It is almost certain that "Love's Labour's Lost" was wholly conceived and constructed as well as written by Shakespeare; no play or story has yet been found which might, in this case, have served him as a model. For the first and probably the last time he seems to have taken the entire drama from his imagination, and the result from a playwright's point of view is unfortunate; "Love's Labour's Lost" is his slightest and feeblest play. It is scarcely ever seen on the stage--is, indeed, practically unactable. This fact goes to confirm the view already put forth more than once in these pages, that Shakespeare was not a good playwright and took little or no interest in the external incidents of his dramas. The plot and action of the story, so carefully worked out by the ordinary playwright and so highly esteemed by critics and spectators, he always borrows, as if he had recognized the weakness of this first attempt, and when he sets himself to construct a play, it has no action, no plot--is, indeed, merely a succession of fantastic occurrences that give occasion for light love-making and brilliant talk. Even in regard to the grouping of characters the construction of his early plays is puerile, mechanical; in "Love's Labour's Lost" the King with his three courtiers is set against the Princess and her three ladies; in "The Two Gentlemen of Verona" there is the faithful Valentine opposed to the inconstant Proteus, and each of them has a comic servant; and when later his plays from this point of view were not manufactured but grew, and thus assumed the beautiful irregular symmetry of life, the incidents were still neglected. Neither the poet nor the philosopher in Shakespeare felt much of the child's interest in the story; he chose his tales for the sake of the characters and the poetry, and whether they were effective stage-tales or not troubled him but little. There is hardly more plot or action in "Lear" than in "Love's Labour's Lost."

• [WORK TASK]: Using the text on "Love's Labour's Lost", explain in one to three sentences why it is almost certain that Shakespeare wholly conceived and constructed the play as well as writing it.

• [DATA SHOWN]:
4.444], [2.52, 3.772, 4.45], [7.549, 3.769, 4.449], [5.039, 3.769, 4.448], [5.035, 6.301, 4.454], [-0.005, 6.301, 4.457], [2.523, 6.304, 4.46], [6.339, 1.256, 5.284], [3.724, 1.248, 5.321], [1.251, 3.784, 5.33], [3.795, 3.766, 5.332], [6.281, 6.31, 5.344], [6.28, 3.759, 5.343], [3.786, 6.314, 5.358], [1.262, 6.298, 5.35], [1.279, 1.248, 5.372], [6.294, 0.044, 6.2], [3.78, 5.027, 6.206], [6.297, 2.468, 6.216], [1.252, 5.036, 6.222], [6.299, 5.039, 6.229], [3.777, 2.455, 6.251], [1.265, 2.512, 6.255], [3.761, 0.031, 6.269], [1.272, 7.536, 6.287], [2.535, 2.748, 6.993], [5.042, 0.407, 7.011], [5.043, 2.064, 7.049], [2.535, 5.06, 7.055], [5.033, 5.013, 7.061], [7.535, -0.005, 7.079], [7.54, 5.032, 7.093], [7.544, 2.512, 7.094], [2.534, 7.441, 7.277], [2.589, 3.783, 7.844], [7.502, 6.283, 7.916], [2.578, 6.142, 7.921], [7.509, 3.766, 7.907], [7.534, 1.264, 7.915], [5.015, 4.934, 8.256], [5.13, 0.036, 8.329], [2.542, 0.799, 8.347], [5.074, 2.348, 8.4], [5.289, 1.168, 9.092], [2.362, 0.805, 9.845], [0.885, 5.908, 10.432], [6.009, 4.507, 10.519], [0.951, 1.629, 10.613], [1.767, 4.55, 10.642], [5.51, 0.888, 10.675], [4.691, 5.486, 10.773], [2.742, 6.421, 11.028], [0.972, 7.464, 11.024], [2.738, 2.641, 11.053], [6.556, 6.379, 11.079], [6.574, 2.697, 11.129], [3.708, 0.839, 11.106], [0.007, 4.592, 11.156], [4.712, 3.632, 11.244], [3.303, 4.564, 11.36], [7.107, 0.827, 11.398], [0.937, 3.153, 11.409], [4.722, 7.084, 11.42], [3.285, 1.709, 12.682], [1.839, 6.962, 12.697], [5.604, 3.137, 12.762], [7.049, 5.511, 12.77], [2.792, 5.524, 12.973], [1.86, 2.676, 12.977], [6.596, 1.73, 12.993], [5.626, 6.481, 13.001], [3.772, 3.659, 13.339], [3.762, 7.435, 13.352], [7.548, 3.656, 13.36], [7.549, 7.442, 13.374], [5.721, 4.668, 13.776], [1.954, 0.888, 13.75], [1.004, 5.624, 13.755], [4.759, 1.826, 13.774], [1.96, 4.231, 13.961], [5.732, 0.452, 13.982], [0.574, 1.845, 13.976], [4.326, 5.62, 13.975], [6.746, 4.274, 15.242], [2.98, 0.5, 15.229], [0.61, 6.636, 15.234], [4.38, 2.866, 15.234], [0.172, 2.88, 15.442], [3.944, 6.658, 15.449], [2.992, 3.843, 15.441], [6.765, 0.056, 15.453], [1.152, 1.038, 15.842], [4.922, 4.819, 15.852], [1.151, 4.811, 15.84], [4.931, 1.047, 15.863], [6.864, 5.802, 16.254], [3.087, 2.02, 16.254], [2.131, 6.752, 16.255], [5.902, 2.982, 16.261], [3.099, 5.361, 16.473], [6.884, 1.588, 16.462], [1.697, 2.989, 16.465], [5.466, 6.765, 16.483], [0.348, 5.412, 17.721], [4.128, 1.642, 17.739], [1.751, 0.238, 17.729], [5.518, 4.028, 17.736], [1.32, 4.038, 17.915], [5.076, 0.25, 17.941], [4.134, 4.98, 17.939], [0.362, 1.196, 17.915]]}, "structure_relaxed_in_r2scan": {"lattice_angstrom": [[7.553, 0.0, 0.0], [0.0, 7.553, 0.0], [0.582, -0.718, 31.356]], "species": ["Fe", "Fe", "Fe", "Fe", "B", "B", "B", "B", "B", "B", "B", "B", "B", "B", "B", "B", "B", "B", "Fe", "B", "Fe", "B", "Fe", "Fe", "B", "B", "B", "B", "B", "B", "B", "O", "O", "O", "O", "O", "O", "O", "O", "O", "C", "C", "C", "C", "C", "C", "C", "C", "C", "C", "C", "C", "C", "C", "C", "C", "C", "C", "C", "C", "C", "C", "C", "C", "C", "C", "C", "C", "C", "C", "C", "C", "C", "C", "C", "C", "C", "C", "C", "C", "C", "C", "C", "C", "C", "C", "C", "C", "C", "C", "C", "C", "C", "C", "C", "C", "C", "C", "C", "C", "C", "C", "C", "C", "C", "C", "C", "C", "C", "C", "C", "C", "C", "C", "C", "C", "C", "C", "C", "C", "C", "C", "C", "C", "C", "C", "C", "C", "C", "C", "C", "C", "C", "C", "C", "C", "C", "C", "C", "C", "C", "C", "C", "C", "C", "C", "C", "C", "C", "C", "C", "C", "C", "C", "C", "C", "C", "C", "C", "C", "C", "C", "C", "C", "C", "C", "C", "C", "C", "C", "C", "C", "C", "C", "C", "C", "C", "C", "C", "C", "C", "C", "C", "C", "C", "C", "C", "C", "C", "C", "C", "C", "C", "O", "O", "O", "O", "O", "O", "O", "O", "O", "B", "B", "B", "B", "B", "B", "B", "B", "Fe", "B", "Fe", "Fe", "Fe", "B", "B", "B", "B", "B", "B", "B", "B", "B", "B", "B", "B", "B", "B", "B", "Fe", "Fe", "Fe", "Fe", "B", "B", "B", "B", "B", "B", "B", "B", "B", "B", "B", "B", "B", "B", "B", "B", "Fe", "Fe", "Fe", "Fe", "B", "B", "B", "B", "B", "B", "B", "B", "B", "B", "B", "B", "B", "B", "B", "B"], "cartesian_positions_angstrom": [[5.56, 2.938, -12.897], [1.787, 2.923, -12.896], [1.777, 6.682, -12.834], [5.572, 6.714, -12.804], [7.456, 0.096, -12.46], [2.737, 1.04, -12.491], [6.499, 4.836, -12.45], [3.68, 3.863, -12.45], [7.497, 3.416, -12.265], [6.022, 1.118, -12.211], [2.263, 4.846, -12.16], [3.712, 7.164, -12.222], [0.777, 7.041, -10.809], [6.1, 5.726, -10.757], [2.167, 1.995, -10.877], [4.63, 3.38, -10.809], [4.695, 6.694, -10.72], [1.832, 5.766, -10.679], [6.534, 3.853, -10.672], [0.8, 2.933, -10.702], [6.554, 0.179, -10.612], [5.568, 1.945, -10.52], [2.808, 3.851, -10.575], [2.822, 0.18, -10.604], [0.757, 1.16, -10.32], [3.775, 1.962, -10.21], [4.803, 4.901, -9.909], [0.065, 5.563, -9.823], [4.657, 0.52, -9.636], [7.049, 2.132, -9.584], [2.353, 6.138, -9.073], [2.109, 7.356, -8.445], [4.999, 4.94, -8.444], [0.033, 5.193, -8.411], [2.571, 5.025, -8.302], [4.508, 0.092, -8.27], [6.812, 2.512, -8.206], [1.414, 2.51, -7.884], [6.685, 7.52, -7.836], [3.712, 2.54, -7.824], [5.331, 0.023, -7.222], [0.163, 2.505, -7.182], [5.058, 5.014, -7.185], [1.927, 7.51, -7.091], [0.444, 5.078, -7.105], [2.502, 2.509, -7.044], [2.083, 5.035, -7.016], [4.828, 2.517, -7.025], [0.209, 7.549, -6.894], [5.09, 6.289, -6.357], [5.038, 3.781, -6.313], [5.082, 1.263, -6.281], [0.055, 3.779, -6.289], [2.459, 1.222, -6.247], [2.395, 6.297, -6.225], [2.474, 3.784, -6.198], [0.054, 1.28, -6.173], [0.068, 6.28, -6.144], [3.761, 6.312, -5.427], [6.307, 3.783, -5.405], [3.771, 1.199, -5.386], [3.762, 3.804, -5.361], [6.306, 6.27, -5.364], [6.307, 1.289, -5.351], [1.25, 3.752, -5.294], [1.265, 1.284, -5.276], [1.253, 6.285, -5.229], [3.777, 7.54, -4.479], [3.778, 5.049, -4.483], [3.776, 2.51, -4.48], [6.291, 5.028, -4.473], [6.298, 2.53, -4.468], [6.295, 0.0, -4.467], [1.262, 2.519, -4.413], [1.258, 5.023, -4.407], [1.261, 0.006, -4.405], [0.0, 0.0, -3.561], [0.0, 2.518, -3.561], [0.0, 5.036, -3.561], [2.518, 0.0, -3.561], [2.518, 2.518, -3.561], [2.518, 5.036, -3.561], [5.036, 0.0, -3.561], [5.036, 2.518, -3.561], [5.036, 5.036, -3.561], [0.0, 1.259, -2.67], [0.0, 3.777, -2.67], [0.0, 6.294, -2.67], [2.518, 1.259, -2.67], [2.518, 3.777, -2.67], [2.518, 6.294, -2.67], [5.036, 1.259, -2.67], [5.036, 3.777, -2.67], [5.036, 6.294, -2.67], [1.259, 6.294, -1.78], [1.259, 1.259, -1.78], [1.259, 3.777, -1.78], [3.777, 6.294, -1.78], [3.777, 1.259, -1.78], [3.777, 3.777, -1.78], [6.294, 6.294, -1.78], [6.294, 1.259, -1.78], [6.294, 3.777, -1.78], [1.259, 7.553, -0.89], [1.259, 2.518, -0.89], [1.259, 5.036, -0.89], [3.777, 7.553, -0.89], [3.777, 2.518, -0.89], [3.777, 5.036, -0.89], [6.294, 7.553, -0.89], [6.294, 2.518, -0.89], [6.294, 5.036, -0.89], [2.518, 5.036, 0.0], [2.518, 0.0, 0.0], [2.518, 2.518, 0.0], [5.036, 5.036, 0.0], [5.036, 0.0, 0.0], [5.036, 2.518, 0.0], [7.553, 5.036, 0.0], [7.553, 0.0, 0.0], [7.553, 2.518, 0.0], [2.518, 6.294, 0.89], [2.518, 1.259, 0.89], [2.518, 3.777, 0.89], [5.036, 6.294, 0.89], [5.036, 1.259, 0.89], [5.036, 3.777, 0.89], [7.553, 6.294, 0.89], [7.553, 1.259, 0.89], [7.553, 3.777, 0.89], [3.777, 3.777, 1.78], [3.777, 6.294, 1.78], [3.777, 1.259, 1.78], [6.294, 3.777, 1.78], [6.294, 6.294, 1.78], [6.294, 1.259, 1.78], [1.259, 3.777, 1.78], [1.259, 6.294, 1.78], [1.259, 1.259, 1.78], [3.777, 5.036, 2.67], [3.777, 7.553, 2.67], [3.777, 2.518, 2.67], [6.294, 5.036, 2.67], [6.294, 7.553, 2.67], [6.294, 2.518, 2.67], [1.259, 5.036, 2.67], [1.259, 7.553, 2.67], [1.259, 2.518, 2.67], [5.036, 2.518, 3.561], [5.036, 5.036, 3.561], [5.036, 0.0, 3.561], [7.553, 2.518, 3.561], [7.553, 5.036, 3.561], [7.553, 0.0, 3.561], [2.518, 2.518, 3.561], [2.518, 5.036, 3.561], [2.518, 0.0, 3.561], [5.027, 1.256, 4.447], [0.018, 1.257, 4.441], [2.508, 1.255, 4.448], [2.518, 3.77, 4.447], [7.541, 3.773, 4.448], [5.039, 3.772, 4.445], [5.034, 6.302, 4.456], [0.002, 6.301, 4.455], [2.52, 6.302, 4.463], [6.331, 1.259, 5.29], [3.721, 1.246, 5.335], [1.244, 3.781, 5.323], [3.798, 3.762, 5.331], [6.285, 6.301, 5.342], [6.276, 3.758, 5.346], [3.785, 6.311, 5.358], [1.261, 6.298, 5.355], [1.278, 1.255, 5.37], [6.298, 0.036, 6.202], [3.78, 5.027, 6.202], [6.293, 2.472, 6.224], [1.25, 5.028, 6.221], [6.296, 5.029, 6.225], [3.767, 2.474, 6.251], [1.269, 2.53, 6.249], [3.765, 0.025, 6.288], [1.268, 7.54, 6.296], [2.526, 2.701, 7.039], [5.048, 0.408, 7.019], [5.038, 2.053, 7.059], [2.531, 5.016, 7.066], [5.031, 4.999, 7.068], [7.538, 0.0, 7.087], [7.539, 5.026, 7.09], [7.541, 2.516, 7.089], [2.527, 7.422, 7.308], [2.573, 3.808, 7.848], [7.5, 6.288, 7.905], [2.573, 6.122, 7.903], [7.494, 3.769, 7.904], [7.528, 1.26, 7.916], [5.026, 4.911, 8.255], [5.132, 0.021, 8.331], [2.536, 0.739, 8.394], [5.076, 2.316, 8.414], [5.273, 1.136, 9.124], [2.33, 0.787, 9.883], [0.943, 5.882, 10.48], [6.044, 4.486, 10.577], [0.979, 1.62, 10.717], [1.796, 4.531, 10.763], [5.566, 0.863, 10.728], [4.747, 5.456, 10.877], [2.779, 6.406, 11.217], [0.998, 7.478, 10.947], [2.781, 2.645, 11.249], [6.573, 6.383, 11.241], [6.622, 2.693, 11.287], [3.689, 0.827, 11.125], [0.059, 4.571, 11.204], [4.742, 3.564, 11.231], [3.375, 4.532, 11.453], [7.17, 0.811, 11.526], [0.964, 3.16, 11.545], [4.727, 7.095, 11.481], [3.293, 1.646, 12.816], [1.826, 6.918, 12.836], [5.607, 3.101, 12.89], [7.071, 5.459, 12.9], [2.821, 5.485, 13.11], [1.868, 2.652, 13.114], [6.62, 1.687, 13.108], [5.638, 6.451, 13.119], [3.755, 3.597, 13.501], [3.747, 7.368, 13.512], [7.53, 3.589, 13.541], [7.517, 7.36, 13.552], [5.718, 4.584, 13.922], [1.939, 0.809, 13.903], [0.981, 5.566, 13.909], [4.738, 1.774, 13.906], [1.96, 4.2, 14.091], [5.73, 0.425, 14.098], [0.59, 1.793, 14.108], [4.357, 5.572, 14.092], [6.769, 4.227, 15.391], [2.996, 0.449, 15.375], [0.617, 6.606, 15.386], [4.387, 2.832, 15.376], [0.224, 2.852, 15.572], [3.996, 6.626, 15.576], [3.015, 3.838, 15.561], [6.787, 0.053, 15.581], [1.176, 1.007, 15.994], [4.948, 4.789, 16.006], [1.174, 4.788, 16.01], [4.949, 1.013, 15.995], [6.888, 5.743, 16.446], [3.114, 1.965, 16.422], [2.13, 6.724, 16.436], [5.904, 2.951, 16.436], [3.128, 5.348, 16.627], [6.906, 1.576, 16.612], [1.741, 2.966, 16.613], [5.516, 6.747, 16.635], [0.386, 5.372, 17.91], [4.17, 1.619, 17.894], [1.764, 0.217, 17.9], [5.544, 4.015, 17.912], [1.382, 4.023, 18.078], [5.145, 0.253, 18.085], [4.175, 4.97, 18.092], [0.407, 1.208, 18.065]]}}], "run_times": ["structure search with the learned potential PET-MAD, 3 runs (270 to 329 atoms): 2,779 to 2,858 s each on 16 vCPUs (AMD EPYC).", "r²SCAN relaxation in our DFT code (270 atoms): 709 s on 16 vCPUs (Intel Xeon).", "r²SCAN single point in our DFT code (270 atoms): 1,300 s on 16 vCPUs (Intel Xeon)."]}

• [WRITTEN ANSWER]: No play or story has yet been found that might have served Shakespeare as a model for "Love's Labour's Lost". This makes it almost certain that he conceived and constructed it himself as well as writing it.